Module Spn

module Spn: sig .. end
SPN library provides data structure and methods for learning sum-product networks.


Data structures

type data_t = int array array 
type local_schema_t = (int * int) array 
type schema_t = int array 
type spn_node_type = 
| TimesNode
| PlusNode
| NullNode (*Used for dummy nodes.*)
| LeafNode
Different node types in SPNs
type spnode = {
   id : int; (*Each node of an SPN has a unique auto_increment ID.*)
   mutable parents : spnode array; (*Parents of this node in the SPN.*)
   mutable children : spnode array; (*Children of this node in the SPN.*)
   mutable params : float array; (*If the spnode is PlusNode, then params holds the weight of each child in the children list.*)
   mutable nodetype : spn_node_type;
   mutable schema : local_schema_t; (*Range and variable id for each variable in the scope of this node.*)
   mutable data : data_t; (*Subset of the training data used for learning the parameters of this node.*)
   mutable acname : string; (*If the node is a LeafNode, then acname is the filename of a tractable graphical model that represent the leaf distribution.*)
   mutable ac_index : int; (*If the node is a LeafNode, the Comps[ac_index] holds the leaf distribution after loading them from file.*)
   mutable final : bool; (*Used in the learning to show that a node is final and cannot be modified.*)
   mutable infcached : bool; (*True if cached inference results are available.*)
   mutable logpTemp : float array; (*Used for caching inference results for faster inference.*)
}
Each node in an SPN is a spnode.
exception HSplitNotPossible
Raised when data clustering is not possible.
exception VSplitNotPossible
Raised when variable clustering is not possible.
exception NodeTypeError
val node_array : spnode array Pervasives.ref
Stores the nodes of an SPN network.

Operations

val create_node : spn_node_type ->
spnode array ->
spnode array ->
float array -> data_t -> local_schema_t -> spnode
create_node t pt c pm d s creates a new spn node and adds it to Spn.node_array. t is the node type, pt is the list of parents, c is the children list, pm is the list of parameters, d is data, and s is the schema.
val create_plus : data_t -> local_schema_t -> spnode
Creates a plus node for the given data and schema.
val create_times : data_t -> local_schema_t -> spnode
Creates a times node for the given data and schema.
val create_leaf : data_t -> local_schema_t -> spnode
Creates a leaf node for the given data and schema.
val create_null : unit -> spnode
Creates a dummy node.
val get_type_name : spn_node_type -> string
Returns a string value corresponding to the node type.
val get_node_by_id : int -> spnode
Returns an spnode with the given id from node_array.
val get_spn_size : unit -> int
Returns the size of an SPN network (the lengths of node_array)
val add_child : spnode -> spnode -> unit
Adds a child to the node and updates the parameters based on the number of samples in the child node.
val set_parent : spnode -> spnode -> unit
Sets the parent of a node, and also updates the children of the parent node.
val print_node : Pervasives.out_channel -> spnode -> unit
Writes the information of a single SPN node into an output file.
val print_model : Pervasives.out_channel -> spnode -> unit
Writes the SPN structure into the output file
val print_spn : spnode -> unit
Prints SPN information.

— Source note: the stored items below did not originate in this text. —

Calculated properties

crystal	space group	case	functional	remark	result	experimental value
SrCoN	P4_2/mmc	-	r²SCAN+rVV10	-	calculated VBM–CBM gap 0.00 eV	-
Ba3AlP3	Cmce	-	r²SCAN	-	average volume per atom 30.7 Å³/atom	volume 30.23 Å³/atom (200 K, diffraction)
LiLa2RuAs	R3m	-	r²SCAN	-	heat of formation -0.59 eV/atom	-
0.65 µm of Al3InP4, doped to 3e16 cm⁻³	-	-	PBEsol	-	excess energy over the binary phases 8.6 meV/atom	-
CuGaS2:Zn ([Zn] = 10^20 cm⁻³, growth temperature 950 °C, anion share 1, Cu share 1)	-	-	HSE (33% exact exchange) defect energies with mass action	in holes, at the solubility limit	log10 of the doping limit per cubic centimeter 19.58	-
ThAuSi	P-6m2	(11-22) surface plane	r²SCAN+rVV10	-	electron work function 3.62 eV	-
RbKGe2O3	R-3m	-	r²SCAN	-	average volume per atom 19.8 Å³/atom	-
SnS with 50% SnSe, doped with 10^19.1 cm⁻³ Na and 10^16.3 cm⁻³ Cl, grown at 625 °C with anion share 1	-	-	VASP (PBEsol with hybrid band edges)	-	log10 of the hole concentration in cm⁻³ 19.66; log10 of the number of compensating elementary charges per cm³ 16.19; log₁₀ solid solubility (cm⁻³) 20.38; μ − μ_sat -0.164 eV	-
gadolinium cuprate	I4/mmm	-	HSE06	-	electronic band gap at the HSE06 level 2.49 eV	band gap 1.41 eV (powder, diffuse reflectance)
InSb at a strain of −2%	-	-	VASP (mBJ)	-	bimolecular recombination coefficient B 0.390 10⁻¹⁰ cm³/s; log10 of the direct hhe Auger coefficient -25.82 cm⁶/s; height of the lowest X or L conduction-band minimum 0.580 eV	-
cubic boron phosphide	-	H interstitial	the study of a defect (r²SCAN, against HSE06's band edges)	-	defect formation energy E_f (EF at midgap, most favorable chemical potentials) 3.33 eV	-
actinium oxyfluoride	R-3m	-	r²SCAN+rVV10	-	magnetization M 0.00 μB per atom	-
Ca3Ni8Ag	Cm	-	r²SCAN	-	ρ_calc 6.47 g/cm3; energy relative to competing phases 50 meV/atom; cohesion energy 3.94 eV/atom; density of states at the Fermi energy 0.73 per eV per atom	-
Sr–O in AlN	-	-	VASP (PBE+U)	-	trap level above the valence band edge 1.022 eV; log10 of the hole-capture rate coefficient -8.84 cm³/s; PL emission energy 3.97 eV	-
Ni2Ir3Pt2Be2	I4/mmm	-	PBE	-	ρ_calc 16.36 g/cm3; energy relative to competing phases 91 meV/atom; cohesion energy 5.81 eV/atom; density of states at the Fermi energy 0.84 per eV per atom	-
30 nm of silicon doped with arsenic to 1×10²¹ cm⁻³ over a background boron concentration of 1×10¹⁸ cm⁻³ following a 0.0086 s anneal at 1250 °C with 3 times the interstitial density	-	-	our DFT code (PBEsol)	-	dopant drive-in 4.14 nm; Rs 176 Ω/sq; abruptness at the junction 0.562 nm/decade; electrically active impurity concentration at the surface 26.6 10¹⁹ cm⁻³	-
kaolinite Al2Si2O5(OH)4	-	-	r²SCAN+rVV10	-	heat of formation -2.46 eV/atom	formation enthalpy -4120 kJ/mol (powder, 298 K, drop-solution calorimetry in lead borate)
ordered Li2Hg0.25Cd0.75Cl4	Pm	-	r²SCAN+rVV10	-	average volume per atom 20.4 Å³/atom	-
RaAl2Ge2	P-3m1	-	r²SCAN	-	ρ_calc 5.46 g/cm3; energy relative to competing phases 41 meV/atom; cohesion energy 3.68 eV/atom; density of states at the Fermi energy 0.07 per eV per atom	-
hBN:C [C_B at (-1,-2), (0,-1), (0,0) + C_N at (-1,-2), (0,-1), (0,0), strain (+2%, +2%)]	-	-	ΔSCF with r²SCAN	-	ΔE (ground state → triplet) 1.77 eV	-
Zr3Pb2C2	R-3m	-	r²SCAN+rVV10	-	magnetization M 0.00 μB per atom	-
Mg2ScSbO6	R3	ion: Cu, by: interstitial	the learned potential PET-MAD (on structures that it relaxed and DFT didn't)	-	ML-potential 3D percolation barrier for interstitial Cu migration 1.94 eV	-
TiSiSe	Pnma	(101) surface plane	r²SCAN+rVV10	-	electron work function 4.13 eV	-
indium(I) chloride	P4/nmm	(001) surface plane	r²SCAN+rVV10	-	ionisation energy 5.57 eV	-
Pd5InP	P4/mmm	(100) surface plane	RPBE	-	energy of hydrogen adsorption with the revised Perdew–Burke–Ernzerhof (RPBE) functional -0.05 eV; energy of sulfur adsorption with the revised Perdew–Burke–Ernzerhof (RPBE) functional -0.91 eV; ΔE_H* − ΔE_S* (RPBE) 0.86 eV	-
Al2(CN2)3	C2/m	-	r²SCAN	-	heat of formation -0.50 eV/atom	-
BaInGaO4	Pnma	-	r²SCAN+rVV10	-	magnetization M 0.00 μB per atom	-
ThCo3	C2/m	-	r²SCAN	the magnetic order is undecided	magnetization M 0.85 μB per atom	-
BaCuScTe3	Cmcm	start: r²SCAN	G₀W₀@r²SCAN	-	minimum direct band gap Eg (G0W0 on r2SCAN) 1.32 eV; offset of the smallest direct gap above the band gap in G0W0 starting from r2SCAN 0.28 eV	-
wurtzite AlAs	P63mc	-	HSE06	-	calculated VBM–CBM gap 2.40 eV	AlAs (phase not stated): band gap 2.22 eV (77 K, indirect)
threefold vacancy beside Ta and Mg in HfO2 at Δμ(O) = −1 eV	-	-	our DFT code (r²SCAN, Freysoldt)	-	thermal trap depth (1st electron) 1.35 eV; E_rel (first electron) 1.23 eV; U value of the defect 0.228 eV; BE 1.63 eV	-
GaAs grown in a hydrogen ambient (10^−1 bar, 900 °C, anion share 0.7) with Be at a doping level of 10^19.7 cm⁻³ and given a post-growth anneal at 400 °C	-	-	VASP (PBEsol)	-	log10 of the hole concentration in cm⁻³ 19.70; μ − μ_sat -0.720 eV	-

Used for dubugging.
val load_model : string -> unit
Constructs a SPN structure given the model file
val h_split : spnode -> int -> float -> int -> float -> spnode list
h_split node num_part lambda concurrent_thr ratio learns a sum node using sample clustering for conditional distributions. num_part is the maximum number of clusters. lambda is a penalty for the number of clusters. concurrent_thr determined the number of concurrent processes for clustering. ratio is no longer in use.
Raises HSplitNotPossible if the number of found clusters is one.
val h_split_force : spnode -> int -> float -> int -> float -> spnode list
Similar to h_split, but never raises HSplitNotPossible, so it always find a split. (Useful for the spnlearn algorithm.)
val v_split : spnode -> float -> spnode list
v_split node cut_thr learns a product node using variable clustering. node is a spnode to split. We suppose that there is no edge between two nodes if the mutual information of the nodes is less than cut_thr.
val v_split_gtest : spnode -> float -> spnode list
v_split_gtest node cut_thr learns a product node using variable clustering. node is a spnode to split. It suppose no edge between two nodes if g-test is less than cut_thr.